On Sunday August 4, Heide Museum of Modern Art is hosting an Art Talk and Book Launch for Christabel Blackman’s new publication, Charles and Barbara Blackman: A Decade of Love. Sparked by letters exchanged between her parents, Christabel’s book charts a romance set against Melbourne’s burgeoning avant-garde art scene. In celebration of its release, we have curated a collection of Charles’s visages of Barbara, a testament to the power of love, art and a muse.
Charles met Barbara in 1948. By 1951, they had married, moved to Melbourne and Barbara had been declared legally blind. Throughout the 1950s and 60s, she appears throughout Charles’s work, most famously as a version of Lewis Carroll’s childhood heroine Alice. Listening to the story together on Barbara’s state-of-the-art talking book machine, Charles recognised a metaphoric link between Alice and his wife – both were grappling with disorientating realities, one fantastical and the other ensnared in nascent blindness and motherhood.

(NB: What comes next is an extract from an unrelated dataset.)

31.621", "Ge 1.980 1.980 33.043", "Ge 5.947 5.946 33.044", "Ge 1.980 5.954 33.043", "Ge 5.947 1.987 33.043", "Ge 3.964 1.982 34.473", "Ge -0.003 5.949 34.473", "Ge 3.964 5.952 34.473", "Ge -0.003 1.985 34.473", "Ge -0.004 0.001 35.902", "Ge 3.963 3.967 35.901", "Ge 3.966 0.000 35.904", "Ge -0.001 3.967 35.904", "Ge 1.981 0.000 37.332", "Ge 5.948 3.967 37.331", "Ge 5.949 0.000 37.334", "Ge 1.982 3.967 37.334", "Ge 1.982 1.983 38.762", "Ge 5.948 5.950 38.762", "Ge 1.981 5.951 38.762", "Ge 5.948 1.984 38.762", "Ge 3.965 1.984 40.192", "Ge -0.002 5.950 40.192", "Ge 3.965 5.951 40.192", "Ge -0.002 1.984 40.192", "Ge -0.001 0.000 41.621", "Ge 3.966 3.967 41.622", "Ge 3.966 0.000 41.622", "Ge -0.001 3.967 41.622", "Ge 1.983 0.001 43.051", "Ge 5.950 3.967 43.052", "Ge 5.950 0.001 43.051", "Ge 1.983 3.968 43.051", "Ge 1.983 1.985 44.481", "Ge 5.950 5.951 44.481", "Ge 1.983 5.951 44.481", "Ge 5.950 1.984 44.481", "Ge 3.966 1.984 45.911", "Ge 0.000 5.951 45.911", "Ge 3.966 5.950 45.911", "Ge 0.000 1.983 45.911", "Ge 0.001 0.000 47.342", "Ge 3.968 3.967 47.342", "Ge 3.966 0.001 47.340", "Ge 0.000 3.967 47.340", "Ge 1.985 0.001 48.772", "Ge 5.952 3.968 48.772", "Ge 5.949 0.001 48.769", "Ge 1.983 3.968 48.769", "Ge 1.984 1.986 50.200", "Ge 5.951 5.953 50.200", "Ge 1.985 5.950 50.200", "Ge 5.951 1.983 50.200", "Ge 3.968 1.988 51.630", "Ge 0.001 5.955 51.630", "Ge 3.968 5.947 51.630", "Ge 0.001 1.980 51.630", "Ge 0.006 0.001 53.068", "Ge 3.972 3.967 53.068", "Ge 3.965 0.000 53.051", "Ge -0.002 3.968 53.052", "Ge 1.995 0.001 54.497", "Ge 5.961 3.967 54.498", "Ge 5.944 0.001 54.481", "Ge 1.976 3.968 54.481", "Ge 1.987 1.993 55.918", "Ge 5.954 5.960 55.918", "Ge 1.987 5.942 55.918", "Ge 5.954 1.975 55.918"], "doped": ["Ge 3.986 2.020 0.706", "Ge 0.019 5.987 0.706", "Ge 3.986 5.926 0.706", "Ge 0.019 1.959 0.706", "Si 0.045 0.006 2.116", "Si 4.012 3.973 2.116", "Ge 3.954 0.006 2.102", "Ge -0.013 3.973 2.101", "Si 1.983 0.007 3.489", "Si 5.950 3.973 3.489", "Ge 5.986 0.007 3.473", "Ge 2.019 3.973 3.473", "Ge 2.000 1.971 4.883", "Ge 5.967 5.938 4.883", "Ge 2.000 5.976 4.883", "Ge 5.967 2.009 4.883", "Ge 3.983 2.014 6.316", "Ge 0.016 5.981 6.316", "Ge 3.983 5.934 6.316", "Ge 0.016 1.968 6.316", "Si 0.037 0.007 7.718", "Si 4.004 3.974 7.718", "Ge 3.959 0.007 7.717", "Ge -0.008 3.974 7.717", "Si 1.978 0.008 9.091", "Si 5.945 3.974 9.091", "Ge 5.987 0.007 9.088", "Ge 2.020 3.974 9.088", "Ge 1.998 1.969 10.491", "Ge 5.965 5.936 10.491", "Ge 1.998 5.979 10.491", "Ge 5.965 2.012 10.491", "Ge 3.981 2.013 11.924", "Ge 0.014 5.980 11.925", "Ge 3.981 5.937 11.924", "Ge 0.014 1.969 11.925", "Si 0.034 0.008 13.326", "Si 4.001 3.975 13.325", "Ge 3.959 0.008 13.327", "Ge -0.008 3.975 13.327", "Si 1.977 0.008 14.699", "Si 5.943 3.975 14.698", "Ge 5.986 0.008 14.699", "Ge 2.020 3.975 14.698", "Ge 1.997 1.969 16.100", "Ge 5.962 5.935 16.100", "Ge 1.997 5.980 16.100", "Ge 5.962 2.014 16.100", "Ge 3.980 2.012 17.535", "Ge 0.013 5.978 17.532", "Ge 3.979 5.935 17.535", "Ge 0.013 1.971 17.532", "Si 0.032 0.007 18.930", "Si 3.998 3.973 18.936", "Ge 3.958 0.007 18.938", "Ge -0.010 3.974 18.937", "Si 1.971 0.006 20.305", "Si 5.941 3.973 20.308", "Ge 5.988 0.006 20.306", "Ge 2.017 3.973 20.311", "Ge 1.990 1.964 21.709", "Ge 5.963 5.935 21.709", "Ge 1.992 5.982 21.709", "Ge 5.963 2.010 21.708", "Ge 3.977 2.001 23.134", "Ge 0.011 5.974 23.146", "Ge 3.977 5.941 23.136", "Ge 0.009 1.967 23.147", "Si 0.028 0.003 24.545", "Si 3.997 3.970 24.515", "Ge 3.959 0.004 24.554", "Ge -0.006 3.970 24.556", "Si 1.968 0.004 25.917", "Si 5.919 3.972 25.893", "Ge 5.988 0.004 25.932", "Ge 2.042 3.972 25.908", "Ge 1.983 1.970 27.314", "Ge 5.964 5.908 27.315", "Ge 1.984 5.971 27.316", "Ge 5.966 2.032 27.314", "Ge 3.976 1.967 28.747", "Ge 0.005 5.963 28.740", "Ge 3.976 5.974 28.750", "Ge 0.007 1.976 28.742", "Al 0.004 0.001 30.166", "Ge 3.970 3.969 30.162", "Ge 3.991 0.003 30.220", "Ge 0.019 3.969 30.130", "Ge 1.981 0.003 31.595", "Ge 5.971 3.971 31.584", "Ge 5.981 0.003 31.616", "Ge 1.985 3.971 31.598", "Ge 2.009 1.976 33.024", "Ge 5.946 5.954 33.028", "Ge 2.010 5.963 33.024", "Ge 5.947 1.985 33.027", "Ge 3.977 2.001 34.471", "Ge 0.012 5.948 34.445", "Ge 3.977 5.936 34.472", "Ge 0.012 1.991 34.444", "Ge 0.010 0.002 35.873", "Ge 3.977 3.968 35.909", "Ge 3.979 0.002 35.881", "Ge 0.014 3.969 35.882", "Ge 1.992 0.001 37.310", "Ge 5.969 3.967 37.322", "Ge 5.964 0.001 37.312", "Ge 1.989 3.968 37.326", "Ge 1.991 1.980 38.747", "Ge 5.964 5.954 38.746", "Ge 1.992 5.955 38.747", "Ge 5.964 1.981 38.747", "Ge 3.978 1.982 40.175", "Ge 0.011 5.953 40.180", "Ge 3.978 5.952 40.174", "Ge 0.011 1.980 40.181", "Ge 0.013 0.000 41.613", "Ge 3.979 3.967 41.604", "Ge 3.980 0.000 41.607", "Ge 0.012 3.967 41.607", "Ge 1.998 0.000 43.040", "Ge 5.962 3.967 43.037", "Ge 5.961 0.000 43.040", "Ge 1.996 3.967 43.036", "Ge 1.998 1.985 44.469", "Ge 5.964 5.950 44.469", "Ge 1.998 5.949 44.469", "Ge 5.964 1.984 44.469", "Ge 3.981 1.986 45.900", "Ge 0.014 5.952 45.899", "Ge 3.981 5.950 45.900", "Ge 0.014 1.984 45.899", "Ge 0.016 0.001 47.330", "Ge 3.983 3.968 47.332", "Ge 3.981 0.001 47.328", "Ge 0.015 3.968 47.328", "Ge 2.000 0.003 48.761", "Ge 5.968 3.969 48.762", "Ge 5.964 0.003 48.758", "Ge 1.997 3.969 48.759", "Ge 2.000 1.987 50.191", "Ge 5.967 5.955 50.191", "Ge 2.000 5.951 50.191", "Ge 5.967 1.984 50.191", "Ge 3.983 1.991 51.621", "Ge 0.016 5.958 51.621", "Ge 3.983 5.950 51.621", "Ge 0.016 1.983 51.621", "Ge 0.021 0.004 53.060", "Ge 3.988 3.971 53.060", "Ge 3.980 0.004 53.043", "Ge 0.013 3.971 53.043", "Ge 2.010 0.005 54.490", "Ge 5.977 3.972 54.490", "Ge 5.959 0.005 54.474", "Ge 1.992 3.972 54.473", "Ge 2.002 1.998 55.911", "Ge 5.969 5.964 55.911", "Ge 2.002 5.947 55.911", "Ge 5.969 1.980 55.911"]}, "run_times": ["r²SCAN relaxation in our DFT code, 24 runs (160 atoms): 164 to 810 s each on 16 vCPUs (AMD EPYC, Intel Xeon).", "search of the dopant's sites with the learned potential PET-MAD (160 atoms): 378 s on 16 vCPUs (AMD EPYC).", "r²SCAN single point in our DFT code, 12 runs (2 to 160 atoms): 6 to 102 s each on 16 vCPUs (AMD EPYC).", "r²SCAN single point in our DFT code, 19 runs (160 atoms): 159 to 312 s each on 32 vCPUs (AMD EPYC).", "HSE06 single point in our DFT code, 10 runs (160 atoms): 147 to 207 s each on 32 vCPUs (AMD EPYC).", "HSE06 single point in our DFT code, 2 runs (2 to 8 atoms): 11 to 18 s each on 16 vCPUs (AMD EPYC).", "r²SCAN relaxation in our DFT code, 4 runs (320 atoms): 189 to 435 s each on 32 vCPUs (AMD EPYC).", "r²SCAN single point in our DFT code, 4 runs (320 atoms): 261 to 436 s each on 60 vCPUs (AMD EPYC, Intel Xeon).", "r²SCAN band edges of a bulk crystal in our DFT code, 4 runs (2 to 8 atoms): 4 to 10 s each on 16 vCPUs (AMD EPYC).", "HSE06 band edges of a bulk crystal in our DFT code, 2 runs (2 to 8 atoms): 7 to 23 s each on 16 vCPUs (AMD EPYC)."]}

Where Charles mastered the visual, Barbara was a conductor of words. She was a poet, writer, oral historian and letter writer, her missives with Judith Wright published as a book in 2007. In 2006 she won the Australiasian Sound Recordings Association Award for Excellence for her interviews with notable Australians, many of whom were artists. Her perceptiveness infuses Charles’s depictions that while intimate, never feel like an invasion of privacy. As Felicity St John Moore has written, if Barbara was Charles’s muse, he was her eyes.
"Blindness is not a negative… It is a different way of seeing." Barbara Blackman
Great loves recur throughout art history – Frida and Diego, Ulay and Marina. In Australia, it’s Charles and Blackman, partners in art, love and through the unfolding of the avant-garde. What is life without a muse?